■ Study text:
The top 5 extreme sports for Dads. Including gardening…

dummyI awoke last Sunday morning, sore. My head hurt, my back ached, I was bruised, battered and scratched. I rolled out of bed making old man noises as I made my way to the kitchen to put the kettle on. 4 years ago this sort of pain would have been brought on by some extreeeeeeeme (best read with hardcore sound track playing in the back of your mind) activity; careering down a slope on a snow board or belting down a track on a bike but now… not so much.

No, my afternoon schnapps half way up the slope has been swapped for a cup of tea and a biscuit, my warm snow boots replaced by muddy wellys and my bike and board swapped for a frying pan, scooter and pruning shears. In the blink of an eye my old life has vanished. My ability to pull off crazy product-assisted hair… gone and reasons to use the terms “smashed it”, “crazy” and “stack” in context… rare.

At some point in the last 4 years, life tricked me into getting excited by the successful repositioning of an azalea or the appropriate grade of mulch. Bloody kids.

So how does the family man keep up his need for extreme-ness. How does he find ways of satisfying that need for danger or the desire to go harder, faster stronger and longer (enough chuckles ladies). Well, my tip is to introduce extreme into new areas;

1) Scooter of death. Pretty much as it sounds. You find a moderate hill, a toddler with a scooter and connect the two. It helps have an iphone to distract you for about 5 seconds,  just enough time for your child to pick up adequate speed down the hill to get the death wobbles. Dad gets to be extreme as he races wildly to grab her, dodging other kids on scooters being more responsibly manoeuvred down the hill (normally by mums).

2) The Department Store set-and-go. My mum used to call them “hands in pockets” shops. You know the ones where everything is on glass shelves, about hip height for an adult, eye level for a toddler? Well this sport involves a Dad taking a nearly three-year old into the glassware section of a reputable department store, letting go of his kids hand and checking his iphone for 30 seconds. After this time he can look up and then dash wildly around pillars adorned in expensive glass trinkets grabbing at his child while she grabs at anything worth $500 and upwards. Extra points awarded for an audible tutting noise from the shop assistant.

3) Extreme Gardening. Sure you could dig out a couple of weeds but instead why not move trees by digging them up, dragging them around your house and then digging bigger holes for them to be re-planted into. While you’re at it consider laying 2 tonne of bark mulch and breaking up concrete paths to take to the tip. To ensure extreme-ness make sure you only give yourself a weekend to do it and that at least some planting has to happen at night. With head torches.

4) Totes Gnarly Cooking. Next time you have a family gathering don’t rely on your standard, tried and tested recipes. Instead pick a recipe with a cut of meat that barely fits in your oven, with ingredients only available from “speciality stores” (read expensive and three-hour round-trip to get) that needs most of your second drawer contents to prepare, along with every bowl and baking dish you own. Extreme you ask? Well it gets that way when your partner realises that they will be cleaning up after you!

■ Assignment:
According to the text on extreme sports for dads, how many tonnes of bark mulch does the writer suggest laying as part of Extreme Gardening?

■ Dataset excerpts:
DFT results

compound; case; method; remark; result
amorphous SiO2 with 4.1 Si-CH3 per nm²; inhibitor layer of aniline (bound by aniline → C6H6N* + H*, opening a bond of the surface), 1.45 nm² cell; HSE06-D3(BJ)//r²SCAN+rVV10; "r2SCAN+rVV10 missed its lab check on layers' densities and losses; one patch of a glass that a learned potential made; sensitive to the site; the slab may have a lower form; this layer may not form"; number of molecules per unit area at saturation (until sites run out or further molecules gain over 1.2 eV less than the first) 2.1 molecules per nm²
a-HfO2 (6.7 OH/nm²); inhibitor layer of trimethylamine (bound by NMe3 → NMe3*), 1.19 nm² surface unit cell; HSE06-D3(BJ)//r²SCAN+rVV10; "r2SCAN+rVV10 missed its lab check on layers' densities and losses; one more molecule would fit; one patch of a glass that a learned potential made; this layer may not form"; number of molecules per unit area at saturation (until sites run out or further molecules gain over 0.5 eV less than the first) 0.8 molecules per nm²
bare Cu(111); inhibitor layer of methanethiol (bound by MeSH → CH3S* + ½ H2), 1.48 nm² cell; rev-vdW-DF2//r²SCAN+rVV10; r2SCAN+rVV10 missed its lab check on layers' densities and losses; number of molecules per unit area at saturation (until sites run out or further molecules gain over 0.9 eV less than the first) 6.1 molecules per nm²
clean Mo(110); inhibitor layer of butylamine (bound by BuNH2 → C4H10N* + ½ H2), 1.54 nm² surface unit cell; optB88-vdW//r²SCAN+rVV10; r2SCAN+rVV10 missed its lab check on layers' densities and losses; number of molecules per unit area at saturation (until sites run out or further molecules gain over 1.2 eV less than the first) 5.9 molecules per nm²
amorphous Al2O3 with 7.2 OH per nm²; inhibitor layer of ethanol (bound by EtOH + OH* → C2H5O* + H2O), 1.11 nm² cell; optB88-vdW//r²SCAN+rVV10; "r2SCAN+rVV10 missed its lab check on layers' densities and losses; one patch of a glass that a learned potential made; the slab has a lower form"; number of molecules per unit area at saturation (until sites run out or further molecules gain over 0.6 eV less than the first) 5.4 molecules per nm²
clean W(110); inhibitor layer of butyl(dimethylamino)dimethylsilane (bound by SiMe2(nBu)(NMe2) → SiC8H20N* + ½ H2), 1.48 nm² surface unit cell; RPBE//r²SCAN+rVV10; r2SCAN+rVV10 missed its lab check on layers' densities and losses; number of molecules per unit area at saturation (until sites run out or further molecules gain over 1.5 eV less than the first) 2.0 molecules per nm²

DFT results

Experiment gives unstrained BAs (cubic (zinc blende), F-43m) a band gap of 1.82 eV (single crystal, 300 K, UV-visible absorption). With r²SCAN+rVV10, we obtain for cubic BAs (F-43m) (+2.25% shear strain between [110] and [001]) a calculated band gap of 1.22 eV.

With HISS+SOC, we obtain for orthorhombic Ti₂WMoS₂Se₆ (Pmm2, orthorhombic) ((010) biaxial strain, ε∥ = +2%, ε⊥ = 0) a calculated band gap of 0.00 eV.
## Rh₂TeSeBr₂ (space group Cm)
r2SCAN+rVV10 results
⟨V_Bader⟩(Rh): 16.4 Å3
⟨V_Bader⟩(Te): 28.8 Å3
⟨V_Bader⟩(Se): 25.8 Å3
⟨V_Bader⟩(Br): 28.0 Å3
HSE06 run on AlMoO3 in #8 finished: magnetic moment = 0.00 μB/atom
r2SCAN run on RhIr3Sb4Se4 in #146 finished: magnetic moment = 0.00 μB/atom
r2SCAN run on Ca2FePdH6 in #164 finished: magnetic moment = 0.00 μB/atom
r2SCAN+rVV10 run on HoAuS2 in #166 (remark: 4f moments left out) finished: magnetic moment = 0.00 μB/atom
r2SCAN run on RuIn3 in P42/mnm finished: magnetic moment = 0.00 μB/atom
r2SCAN run on Ag2CuF8 in P21/c finished: magnetic moment = 0.09 μB/atom
r2SCAN run on cubic BaSnO3 finished: magnetic moment = 0.00 μB/atom
r2SCAN+U run on Ni3MnO6 in R3 finished: magnetic moment = 0.10 μB/atom
r2SCAN run on 9M-BaIrO3 (remark: the magnetic order is undecided) finished: magnetic moment = 0.00 μB/atom [expt.: net moment 0.006 μB/atom (a weak ferromagnet's, saturated only at 20 T, at 5 K)]
r2SCAN run on V11RuSi4 in #121 finished: magnetic moment = 0.00 μB/atom
PBEsol run on WSi2 in #21 finished: magnetic moment = 0.00 μB/atom
r2SCAN run on In2Te3Se2 in #9 finished: magnetic moment = 0.00 μB/atom
r2SCAN run on Tc4Os2CN in #187 finished: magnetic moment = 0.00 μB/atom
r2SCAN run on oP10-CrB4 finished: magnetic moment = 0.00 μB/atom
r2SCAN+rVV10 run on Zr2Nb4In in #129 finished: magnetic moment = 0.00 μB/atom
r2SCAN run on Ta2NiBe3 in R-3m finished: magnetic moment = 0.24 μB/atom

Calculations on Ba2PdPtS12 (space group P-1) with r2SCAN-L (remark: doubtful: it includes the strain energy of another functional's geometry) yield an enthalpy of mixing ΔH_mix from the P-1 end members BaPtS₆ and BaPdS₆ of 0.424 meV/atom.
Computed values

Compound; Case; Method; Remark; Result
Si dangling bond (backed by two Ge and one Si) with added S near the interface of HfO2/SiO2 on Si0.75Ge0.25(001) strained to Si; 0.6 Å into the Si0.75Ge0.25 from interface 4, the lower (001) face of Si0.75Ge0.25 against SiO2; TASK; "one site in one model; one charge is only metastable; a lower structure may be missing; the passivant also bonds to other atoms; the same calculation in HSE06 missed its lab check"; "transition level above valence band of Si0.75Ge0.25 (+1/-1) -0.37 eV; transition level above valence band of Si0.75Ge0.25 (0/-1) -0.76 eV"
dangling bond on a Ge atom bound to three Si atoms in the vicinity of the unstrained Si0.75Ge0.25(001)–SiO2 interface; 0.6 Å into the Si0.75Ge0.25 from interface 2; HSE06; "one site in one model; this method failed its lab check on Si and SiC"; transition level above valence band of Si0.75Ge0.25 (0/-1) 0.70 eV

2H-AuAlO2 by r2SCAN+rVV10 => cell volume per atom 11.0 A^3/atom
Ge2Nb5S10 (Cmcm) by r2SCAN+rVV10 => crystallographic density Dx 4.72 g/cc, energy above the lowest-energy combination of other phases 9 meV/atom, cohesive energy 5.39 eV atom⁻¹, electronic density of states at the Fermi level N(EF) 0.20 per eV per atom
tetragonal CsAuI3 perovskite(101) (I4/mmm) by r2SCAN+rVV10 => surface energy per unit area 0.24 J/m²
Li6Cd2ZnSi3Se12(116) (I-4) by HSE06, as a correction to r2SCAN+rVV10 (remark: about 0.4 eV less on a face of like energy) => HSE06 ionisation potential (IP) 7.12 eV, electron affinity χ calculated with HSE06 3.52 eV
ThSiTe (I4/mmm), (001) surface by r2SCAN+rVV10 => work function φ 5.10 eV
CsSbSe2 (P2_1/c), Sn_Sb center by the study of a defect (r2SCAN, against HSE06's band edges) => dopant formation energy at mid-gap 0.67 eV
platinum silicide Pt3Si (Pm-3m) by DFT-r2SCAN => crystallographic density Dx 15.79 g/cc, energy above the lowest-energy combination of other phases 126 meV/atom, cohesive energy 5.89 eV atom⁻¹, electronic density of states at the Fermi level N(EF) 0.37 per eV per atom [experiment: Pt3Si (phase not stated): density 17.549 g/cm³ (X-ray)]
cerium platinum zirconium oxide Ce8Pt2ZrO20 (Cmmm) by DFT-r2SCAN => cell volume per atom 13.2 A^3/atom
Al5Si18C20PN4 (P1), (100) surface by DFT-r2SCAN (remark: may be polar) => surface energy per unit area 3.47 J/m²
intermetallic ZrVZn4 (F-43m) by DFT-r2SCAN => elastic shear modulus 70 GPa, E 175 GPa
La2MgO2Se2 (P4_2/nmc) by DFT-HSE06 => theoretical min. direct gap 3.54 eV
scandium niobium carbide ScNb3C3 (I4_132) by DFT-r2SCAN => formation energy per atom -0.70 eV atom⁻¹
Ta12InGa3SnC8 (P3m1) by DFT-r2SCAN => B0 209 GPa
NaLi6V8B18F2 (P3m1) by DFT-r2SCAN => formation energy per atom -0.90 eV atom⁻¹
niobium nitride Nb4N5 (I4/m), (001) surface plane by DFT-r2SCAN (remark: on (001), next to N and Nb) => kinetic barrier to dissociation of surface-bound H2 with the r2SCAN meta-GGA 0.61 eV, DFT-r2SCAN reaction barrier for H2 dissociation starting from the free molecule and clean surface 0.43 eV, dissociative chemisorption energy of H2 with fragments on neighbouring sites at the r²SCAN level -0.21 eV, ETS for H2 dissociation in r2SCAN 0.43 eV
lambda-SmBO3 by DFT-r2SCAN => cell volume per atom 11.3 A^3/atom [experiment: SmBO3 (P1): volume 11.80 Å³/atom (diffraction)]
zirconium tantalum carbide ZrTa5C5 (C2/m) by DFT-r2SCAN => B0 286 GPa
lutetium yttrium molybdenum antimonide Lu3Y3MoSb2 (P-62m) by DFT-r2SCAN => cell volume per atom 26.9 A^3/atom
hafnium cobalt phosphide HfCoP (Pnma), (112) surface plane, without spin polarization by DFT-r2SCAN => work function φ 4.06 eV
calcium tin nitride CaSnN2 (Pna2_1) by DFT-HSE06 => theoretical min. direct gap 2.49 eV, theoretical band gap with SOC 2.49 eV [experiment: CaSnN2 (R-3m): band gap 2.3 eV (UV-vis diffuse reflectance)]
Hf7Ge15O40(BO4)(AsO4) (P1), without spin polarization by DFT-r2SCAN => crystallographic density Dx 5.38 g/cc, cohesive energy 5.73 eV atom⁻¹
bismuth fluoride BiF3 (P6_3/mmc) by r2SCAN+D4 => formation energy per atom -2.38 eV atom⁻¹ [experiment: BiF3 (phase not stated): formation enthalpy -900 kJ/mol, or -2.33 eV/atom (298 K)]
cesium scandium sulfide CsSc2S3 (P-3m1) by DFT-r2SCAN => surface energy for the energetically favored orientation and termination 0.35 J/m², work function ϕ of the energetically favoured termination of the easiest-to-form crystal face 1.98 eV
palladium platinum boride PdPtB (P2_12_12_1) by DFT-r2SCAN => crystallographic density Dx 13.39 g/cc, energy above the lowest-energy combination of other phases -16 meV/atom, cohesive energy 5.64 eV atom⁻¹, electronic density of states at the Fermi level N(EF) 0.24 per eV per atom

■ Solution below:
2 tonnes.